Replacing trade show booths with field intel
A practical guide to converting your old show budget into a year-round field intelligence program that actually generates pipeline.
Three months ago I wrote about why trade shows stopped working for us. I keep getting the same followup question. If we pull the budget out of shows, where does it go. Here is the answer we have arrived at after a year of running the experiment with a handful of integrators.
The math
A typical regional integrator spends 90 to 180 thousand dollars on shows per year. Booths, travel, swag, dinners, the post-show drink. That is a real number. Reallocate even half of it into a structured field intel program and you can fund a dedicated researcher, a permit data subscription, a small content effort, and a quarterly customer dinner. Every one of those produces measurable, attributable pipeline.
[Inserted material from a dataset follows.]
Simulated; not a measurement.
{"formula": "GdCr3(BO3)4", "space_group": "R32", "property": "phonon spectrum", "method": {"name": "harmonic phonons by finite displacements in r²SCAN+U", "program": "The DFT code for the forces and phonopy 4.13 for the interpolation, with our own scripts for the force constants and sums", "known_error": "In our tests of r²SCAN on magnetic insulators, mostly with a U, the highest optical frequency at Γ, without any longitudinal shift, was typically 1% from the measured one and at worst 35% (17 crystals), and the entropy, which lacks the spins' part, up to 22% too low (4)."}, "notes": ["The force constants are from frozen waves at 4 distinct wavevectors, on a superlattice that is at least 12 Å across.", "The LO–TO splitting is from Born charges and ε∞ found by perturbation theory with PBEsol+U, on the crystal as relaxed in PBEsol+U, with a U of 2.8 eV on Cr, so the longitudinal modes and the highest frequency are less sure than the rest.", "The optical frequencies at Γ are without the shift of the longitudinal modes.", "The sums over the modes are given whether or not the crystal survives to each temperature, and leave out anharmonicity, thermal expansion and the spins' part.", "An instability between the calculated wavevectors could be missed, as could a weak one to a uniform strain.", "The Debye temperature is that of a Debye spectrum with the same mean frequency, and can lie far from the usual one, which rests on the sound waves.", "The dispersion's lines are in the reciprocal axes of the conventional cell, and run from Γ up to the wave that doubles the primitive cell. A point with * is interpolated, which is least sure for the lowest branches, and can make a real mode imaginary. At ζ = 0 the longitudinal modes have their shift for that direction.", "Wavevectors q are in the reciprocal axes of the conventional cell. After ≡ comes the shortest equivalent one.", "The remaining notes are on the crystal's structure and ground state.", "In our tests on oxides, the gap in r²SCAN with a U missed measured ones by 0.5 eV on average, and was about as often too wide as too narrow.", "r²SCAN+U can choose the wrong magnetic order, or give one to a crystal that really has none."], "structure": {"cell": {"a": 9.497, "c": 7.505}, "sites": [["Gd", "3a", 0, 0, 0], ["Cr", "9d", 0.4448, 0, 0], ["B", "3b", 0, 0, 0.5], ["B", "9e", 0.5567, 0, 0.5], ["O", "9e", 0.145, 0, 0.5], ["O", "9e", 0.4112, 0, 0.5], ["O", "18f", 0.0289, 0.8139, 0.1832]], "relaxed_in": "r²SCAN+U (U = 1 eV on Cr)", "starting_structure": "a calculated one from the Materials Project"}, "values": {"has_imaginary_modes": false, "highest_frequency_cm-1": 1427, "optical_frequencies_at_gamma_cm-1": [63, 92, 92, 195, 200, 200, 212, 215, 215, 216, 256, 259, 259, 280, 290, 290, 311, 311, 328, 338, 342, 342, 368, 368, 412, 438, 439, 439, 471, 471, 479, 479, 507, 600, 600, 650, 650, 650, 660, 679, 686, 686, 733, 733, 744, 980, 990, 990, 1005, 1214, 1214, 1232, 1236, 1236, 1314, 1331, 1331], "highest_longitudinal_frequency_at_gamma_cm-1": 1423, "frequencies_at_zone_boundary_cm-1": {"q = (1/2, 0, 1/2)": [56, 74, 114, 134, 139, 142, 163, 184, 201, 209, 230, 231, 242, 257, 259, 277, 283, 288, 295, 303, 319, 322, 350, 351, 363, 368, 399, 427, 428, 437, 441, 457, 464, 468, 481, 493, 601, 617, 635, 648, 653, 674, 683, 687, 719, 719, 740, 758, 977, 992, 996, 997, 1213, 1226, 1235, 1256, 1260, 1324, 1337, 1377], "q = (0, 1/2, 1) ≡ (1/2, 1/2, 0)": [60, 74, 106, 130, 153, 173, 186, 206, 210, 219, 235, 248, 254, 254, 269, 281, 286, 287, 293, 326, 331, 337, 340, 362, 371, 394, 394, 406, 416, 432, 445, 446, 453, 458, 462, 493, 613, 617, 630, 645, 656, 680, 683, 684, 693, 730, 745, 752, 984, 989, 989, 1000, 1216, 1225, 1227, 1253, 1304, 1307, 1331, 1427], "q = (0, 0, 3/2) ≡ (0, 1, 1/2)": [99, 108, 108, 141, 141, 173, 173, 196, 235, 236, 244, 244, 263, 263, 275, 275, 313, 313, 326, 328, 331, 331, 339, 375, 377, 395, 395, 408, 411, 411, 431, 431, 438, 482, 483, 483, 618, 619, 619, 646, 646, 676, 688, 688, 705, 705, 747, 752, 978, 995, 995, 995, 1216, 1220, 1220, 1280, 1280, 1363, 1363, 1371]}, "dispersion_cm-1": {"(ζ, 0, 0)": {"ζ = 0": [0, 0, 0, 63, 92, 104, 195, 200, 200, 212, 215, 215, 216, 256, 259, 260, 280, 290, 296, 311, 311, 328, 338, 342, 345, 368, 369, 412, 437, 439, 442, 471, 479, 479, 507, 537, 600, 600, 649, 649, 650, 660, 679, 686, 690, 733, 735, 744, 980, 989, 990, 1005, 1214, 1232, 1236, 1236, 1271, 1314, 1331, 1423], "ζ = 3/4*": [70, 89, 100, 120, 163, 166, 193, 204, 211, 222, 234, 247, 251, 266, 272, 282, 284, 292, 303, 304, 320, 336, 341, 362, 370, 378, 392, 413, 420, 433, 440, 448, 452, 463, 474, 497, 604, 616, 628, 642, 658, 681, 683, 686, 694, 729, 739, 761, 980, 988, 995, 997, 1216, 1222, 1226, 1266, 1287, 1308, 1354, 1412], "ζ = 3/2": [60, 74, 106, 130, 153, 173, 186, 206, 210, 219, 235, 248, 254, 254, 269, 281, 286, 287, 293, 326, 331, 337, 340, 362, 371, 394, 394, 406, 416, 432, 445, 446, 453, 458, 462, 493, 613, 617, 630, 645, 656, 680, 683, 684, 693, 730, 745, 752, 984, 989, 989, 1000, 1216, 1225, 1227, 1253, 1304, 1307, 1331, 1427]}, "(ζ, ζ, 0)": {"ζ = 0": [0, 0, 0, 63, 92, 104, 195, 200, 200, 212, 215, 215, 216, 256, 259, 260, 280, 290, 296, 311, 311, 328, 338, 342, 345, 368, 369, 412, 437, 439, 442, 471, 479, 479, 507, 537, 600, 600, 649, 649, 650, 660, 679, 686, 690, 733, 735, 744, 980, 989, 990, 1005, 1214, 1232, 1236, 1236, 1271, 1314, 1331, 1423], "ζ = 1/3*": [51, 76, 95, 119, 132, 170, 202, 205, 211, 212, 232, 234, 244, 253, 257, 282, 284, 290, 299, 316, 322, 329, 337, 355, 359, 381, 387, 410, 422, 437, 442, 458, 458, 465, 479, 505, 610, 614, 635, 646, 654, 674, 682, 686, 692, 731, 742, 750, 980, 989, 993, 1000, 1215, 1227, 1228, 1251, 1297, 1309, 1332, 1426], "ζ = 1/2": [60, 74, 106, 130, 153, 173, 186, 206, 210, 219, 235, 248, 254, 254, 269, 281, 286, 287, 293, 326, 331, 337, 340, 362, 371, 394, 394, 406, 416, 432, 445, 446, 453, 458, 462, 493, 613, 617, 630, 645, 656, 680, 683, 684, 693, 730, 745, 752, 984, 989, 989, 1000, 1216, 1225, 1227, 1253, 1304, 1307, 1331, 1427]}, "(0, 0, ζ)": {"ζ = 0": [0, 0, 0, 78, 92, 92, 196, 200, 200, 212, 215, 215, 216, 259, 259, 264, 283, 290, 290, 311, 311, 338, 342, 342, 345, 368, 368, 416, 439, 439, 471, 471, 479, 479, 480, 507, 600, 600, 649, 649, 649, 660, 686, 686, 724, 733, 733, 784, 980, 989, 989, 1005, 1214, 1214, 1232, 1236, 1236, 1317, 1331, 1331], "ζ = 3/4*": [83, 96, 108, 108, 146, 176, 190, 192, 214, 217, 227, 231, 243, 267, 269, 278, 286, 290, 292, 296, 310, 343, 345, 349, 365, 365, 396, 417, 428, 441, 449, 452, 455, 464, 479, 487, 594, 621, 621, 641, 662, 686, 687, 689, 698, 731, 735, 777, 980, 988, 995, 998, 1216, 1219, 1226, 1256, 1278, 1306, 1354, 1388], "ζ = 3/2": [99, 108, 108, 141, 141, 173, 173, 196, 235, 236, 244, 244, 263, 263, 275, 275, 313, 313, 326, 328, 331, 331, 339, 375, 377, 395, 395, 408, 411, 411, 431, 431, 438, 482, 483, 483, 618, 619, 619, 646, 646, 676, 688, 688, 705, 705, 747, 752, 978, 995, 995, 995, 1216, 1220, 1220, 1280, 1280, 1363, 1363, 1371]}}, "density_of_states": {"bin_width_cm-1": 100, "percent_of_modes": [4, 8, 18, 14, 14, 1, 14, 6, 0, 6, 0, 0, 8, 4, 1]}, "mean_frequency_cm-1": 551, "mean_frequency_by_element_cm-1": {"Gd": 121, "Cr": 326, "B": 897, "O": 528}, "debye_temperature_of_the_mean_frequency_K": 1057, "widest_gap_cm-1": 208, "branch_groups": [{"branches": 36, "range_cm-1": [0, 537], "kinetic_energy_percent": {"O": 60, "Cr": 24}}, {"branches": 12, "range_cm-1": [593, 784], "kinetic_energy_percent": {"O": 69, "B": 28}}, {"branches": 4, "range_cm-1": [977, 1005], "kinetic_energy_percent": {"O": 99}}, {"branches": 8, "range_cm-1": [1213, 1427], "kinetic_energy_percent": {"B": 72, "O": 28}}], "zero_point_energy_meV_per_atom": 102.5, "vibrational_free_energy_meV_per_atom": {"50 K": 102, "100 K": 102, "200 K": 96, "298 K": 85, "600 K": 21, "1000 K": -113}, "vibrational_entropy_J_per_K_mol_atoms": {"50 K": 0.7, "100 K": 2.7, "200 K": 8.2, "298 K": 13.5, "600 K": 26.3, "1000 K": 37.7}, "isochoric_heat_capacity_J_per_K_mol_atoms": {"50 K": 1.5, "100 K": 5.0, "200 K": 11.2, "298 K": 15.2, "600 K": 20.9, "1000 K": 23.2}, "isochoric_specific_heat_at_298_K_J_per_g_K": 0.555, "mean_on_site_force_constant_N_per_m": {"Gd": 193, "Cr": 384, "B": 613, "O": 356}, "rms_displacement_along_one_axis_at_298_K_Å": {"Gd": 0.076, "Cr": 0.058, "B": 0.068, "O": 0.081}, "rms_displacement_along_one_axis_at_0_K_Å": {"Gd": 0.033, "Cr": 0.035, "B": 0.05, "O": 0.054}, "rms_displacement_by_axis_at_298_K_Å": {"Gd": {"c": 0.075, "perpendicular to c": 0.076}, "Cr": {"c": 0.063, "perpendicular to c": 0.055}, "B": {"c": 0.076, "perpendicular to c": 0.063}, "O": {"c": 0.09, "perpendicular to c": 0.076}}}, "measured": ["Measured: highest zone-centre phonon 1325 cm⁻¹ (powder, IR absorption in KBr)."], "ground_state": {"method": "r²SCAN+U", "program": "dft", "energy_above_hull_meV_per_atom": 9, "magnetic_order": "ferromagnetic"}, "notes_on_the_results": {"notes": ["The zone's boundary is listed only where a wave doubles the cell. The softest mode there has 68% of its kinetic energy on Gd and 20% on O. Gd moves furthest.", "The forces are those of its calculated ferromagnetic order at 0 K."]}, "run_times": {"this_property": ["r²SCAN+U single point (20 atoms, 128 k-points, spin-polarised): 41 s on 4 vCPUs (AMD EPYC).", "r²SCAN+U single point, 101 runs (spin-polarised): from 17 s (20 atoms, 128 k-points) to 98 s (40 atoms, 64 k-points) on 16 vCPUs, summing to 82 min.", "PBEsol+U single point, 2 runs (20 atoms, spin-polarised): 9 s (54 k-points) and 31 s (6×6×6 k-mesh) on 4 vCPUs (AMD EPYC).", "PBEsol+U relaxation (20 atoms, 54 k-points, spin-polarised, 6 steps): 25 s on 4 vCPUs (AMD EPYC).", "PBEsol+U single point with band energies, 2 runs (20 atoms, 6×6×6 k-mesh, spin-polarised): 13 s (bands at 25 k-points) and 18 s (bands at 63 k-points) on 16 vCPUs (AMD EPYC).", "PBEsol+U DFPT permittivity and Born charges with their ground state (20 atoms, 100 k-points, further k-points of its own for the field's response, spin-polarised): 41 s on 16 vCPUs (AMD EPYC).", "phonopy, phonon spectrum and thermal properties from given force constants (20 atoms): 4 s on 4 vCPUs (AMD EPYC).", "phonopy, phonon density of states from given force constants (20 atoms): 2 s on 4 vCPUs (AMD EPYC).", "phonopy, phonon dispersion from given force constants (20 atoms): 2 s on 4 vCPUs (AMD EPYC).", "Together these used 22 vCPU-hours."]}}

What a field intel program looks like
- One half-time researcher who watches signals in your territory daily
- A weekly territory brief written for the AE team, two pages max
- A monthly thirty minute call with two electrical contractors in the territory
- A quarterly customer dinner with eight to twelve seats, intentionally curated
- A simple content cadence: one short post per month with something specific to your market
Why the dinner works
A trade show booth is interrupted conversation. A curated dinner with eight buyers is a real conversation. The reps that learn to run the dinner well outperform the reps that learn to work the booth well. The dinner costs less than the show, generates more usable intel, and produces a small social pressure to follow up that the show simply cannot replicate.
If you do nothing else from this post, run one curated dinner this quarter. Eight seats. Buyers only. No partners selling to anyone. Watch what happens.
What to do with your saved budget
If the math leaves room, put a small portion into the long bet. A real podcast series with operators in your category. A field guide you mail to every new permit holder in your territory. Something that builds equity over years, not weeks. The shows are zero equity. The field intel is compound interest.
“Shows are episodic. Field intel is structural. The math eventually picks structural.”